> **Extracted text**:
Reward Function The Obstacle Tower is designed to be a sparse-reward environment. The environment comes with two possible configurations: a sparse and dense reward configuration. In the sparse reward configuration, a positive reward of +1 is provided only upon the agent reaching the exit stairs of a floor of the tower. In the dense reward version a positive reward of +0.1 is provided for opening doors, solving puzzles, or picking up keys. In many cases even the dense reward version of the Obstacle Tower will likely resemble the sparsity seen in previously sparse rewarding benchmarks, such as Montezuma’s Revenge (Bellemare et al. 2013). Given the sparse-reward nature of this task, we encourage researchers to develop novel intrinsic reward-based systems, such as curiosity (Pathak et al. 2017), empowerment (Mohamed and Rezende 2015), or other signals to augment the external reward signal provided by the environment.

> **Requirement**:
Decide whether each statement below agrees with the text on the reward function of the Obstacle Tower. For each, answer yes or no and quote the exact words that decide it.
1. In the sparse reward configuration, picking up a key earns a positive reward.
2. The dense reward version gives +0.1 for solving puzzles.
3. Researchers are encouraged to develop novel intrinsic reward-based systems.

> **Given data**:
DFT results

Crystal	System	Method	Remark	Result
vacancy of S beside a vacancy of S across the layer in free-standing monolayer 2H-MoS2	-	HSE06	such sites, shapes and spins missed their lab check	M<sub>tot</sub> (spin only, q = +1) 1 μB; M<sub>tot</sub> (spin only, q = 0) 0.0 μB; M<sub>tot</sub> (spin only, q = -1) 1 μB
O dangling bond (backed by one Si) with added H near the interface of SiO2 on Si(110)	in the amorphous SiO<sub>2</sub>, 5.8 Å away from interface 1	HSE06	one site in one model	total spin moment in charge state 0 0.00 μB
vacant O site near the interface of SiO<sub>2</sub> on 4H-SiC (0001) and (000-1)	in a-SiO<sub>2</sub> 5.0 Å from interface 1, the Si-face 4H-SiC(0001)/a-SiO<sub>2</sub> interface, site bound to 2 Si	HSE06	one site in one model	total spin moment in charge state +1 1 μB; smallest Si-Si interatomic distance across the vacant site (charge state +1) 3.42 Å; Hirshfeld spin population of the most spin-polarized atom, Si, charge state +1 0.38 μB
oxygen vacancy with 2 neighboring O replaced by 2 N near the interface between amorphous SiO<sub>2</sub> and amorphous InGaZnO<sub>4</sub> (model 2)	in the amorphous SiO<sub>2</sub>, 0.4 Å away from interface 1	HSE06	one site in one model	total spin moment in charge state -2 0.00 μB
an O vacancy with 2 N in place of 2 O beside it near the interface of amorphous Al2O3 on amorphous InGa3Zn2O8	0.3 Å into the amorphous InGa3Zn2O8 from interface 1	HSE06	one site in one model	total spin moment in charge state +2 0.00 μB
H_i point defect near the interface of a-HfO<sub>2</sub> on a-Al<sub>2</sub>O<sub>3</sub>	d = 4.5 Å from interface 2 into a-HfO<sub>2</sub>, bonding: 1 O (q = +1), 2 Hf (q = -1)	HSE06	one site in one model; the H stays a proton, with its electrons on the stack's own atoms	total spin moment in charge state 0 1 μB; nearest-neighbor distance of the H atom, to O, charge state 0 0.986 Å; intrinsic atomic orbital (IAO) partial charge of H in charge state 0 0.37 e; Hirshfeld spin population of the most spin-polarized atom, Hf, charge state 0 0.40 μB
O vacancy in the vicinity of the a-InGaZn<sub>4</sub>O<sub>7</sub>/a-HfO<sub>2</sub> interface	mixed Ga/Zn coordination (1 Ga, 3 Zn), 2.7 Å inside a-InGaZn<sub>4</sub>O<sub>7</sub> from interface 1	HSE06	one site in one model	total spin moment in charge state 0 0.00 μB; shortest interatomic distance across the vacant site, Ga-Zn, for charge state q = 0 2.53 Å
defect complex of Sn_Ga and F near the interface of amorphous Al<sub>2</sub>O<sub>3</sub> on amorphous InGaZnO<sub>4</sub>	in the amorphous InGaZnO<sub>4</sub>, 2.5 Å away from interface 1	HSE06	one site in one model	total spin moment in charge state 0 0.00 μB
oxygen vacancy with incorporated nitrogen near the interface between amorphous HfO<sub>2</sub> and the amorphous In<sub>3</sub>GaZn<sub>2</sub>O<sub>8</sub> beneath it	in the amorphous In<sub>3</sub>GaZn<sub>2</sub>O<sub>8</sub>, 0.5 Å away from interface 1	HSE06	one site in one model	total spin moment in charge state 0 1 μB; nearest-neighbor distance of the N atom, to Ga, charge state 0 1.865 Å; intrinsic atomic orbital (IAO) partial charge of N in charge state 0 -0.86 e; Hirshfeld spin population of the most spin-polarized atom, N, charge state 0 0.77 μB
Ge-for-Mo substitution in a freestanding 2H-phase MoTe<sub>2</sub> monolayer	-	HSE06	may be a broken-symmetry spin state; such sites, shapes and spins missed their lab check	M<sub>tot</sub> (spin only, q = -1) 1 μB; M<sub>tot</sub> (spin only, q = -2) 0.0 μB
Br-for-Se substitution in a freestanding 2H-phase WSe<sub>2</sub> monolayer	-	HSE06	such sites, shapes and spins missed their lab check	M<sub>tot</sub> (spin only, q = +1) 0.0 μB; d<sub>min</sub>(Br–W) in charge state +1 2.58 Å; Q<sub>B</sub>(Br) at q = +1 -0.43 e; M<sub>tot</sub> (spin only, q = 0) 1 μB; d<sub>min</sub>(Br–W) in charge state 0 2.62 Å; Q<sub>B</sub>(Br) at q = 0 -0.47 e
Ga vacancy near the interface of Al2O3 on GaN(0001)	in GaN, 4.2 Å from interface 2 (GaN (000-1), N face, against Al<sub>2</sub>O<sub>3</sub>), 4 N neighbours	HSE06	one site in one model	total spin moment in charge state -2 1 μB; smallest N-N interatomic distance across the vacant site (charge state -2) 3.49 Å; Hirshfeld spin population of the most spin-polarized atom, N, charge state -2 0.74 μB
Si dangling bond with three Si back-bonds in the near-interface region of Si(001) covered by Al<sub>2</sub>O<sub>3</sub>	at a depth of 0.6 Å in Si, measured from interface 2 between its lower (001) face and Al<sub>2</sub>O<sub>3</sub>	HSE06	one site in one model	total spin moment in charge state 0 1 μB; shortest bond length of the Si atom, to Si, charge state 0 2.33 Å; intrinsic atomic orbital (IAO) partial charge of Si in charge state 0 -0.06 e; Hirshfeld spin population of the most spin-polarized atom, Si, charge state 0 0.58 μB
an O vacancy with added 2 H near the interface of amorphous Al2O3 on amorphous InGaZn4O7	0.2 Å into the amorphous Al2O3 from interface 1	HSE06	one site in one model; the passivant doesn't stay bonded at the defect	total spin moment in charge state +4 0.00 μB
free-standing single layer of 1T-PtS<sub>2</sub> with one adsorbed molybdenum atom	-	HSE06	the same atoms are lower as another defect; the spin is unsure; such sites, shapes and spins missed their lab check	M<sub>tot</sub> (spin only, q = +2) 4 μB; M<sub>tot</sub> (spin only, q = -1) 3 μB
an O vacancy near the interface of amorphous HfO2 on amorphous InGa3Zn2O8	0.9 Å into the amorphous HfO2 from interface 2, at a site bonded to 2 Hf + 1 Zn	HSE06	one site in one model	total spin moment in charge state +2 0.00 μB; shortest interatomic distance across the vacant site, Zn-Hf, for charge state q = +2 3.43 Å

> **Your solution**:
1. No: "a positive reward of +1 is provided only upon the agent reaching the exit stairs of a floor of the tower"
2. Yes: "In the dense reward version a positive reward of +0.1 is provided for opening doors, solving puzzles, or picking up keys."
3. Yes: "we encourage researchers to develop novel intrinsic reward-based systems"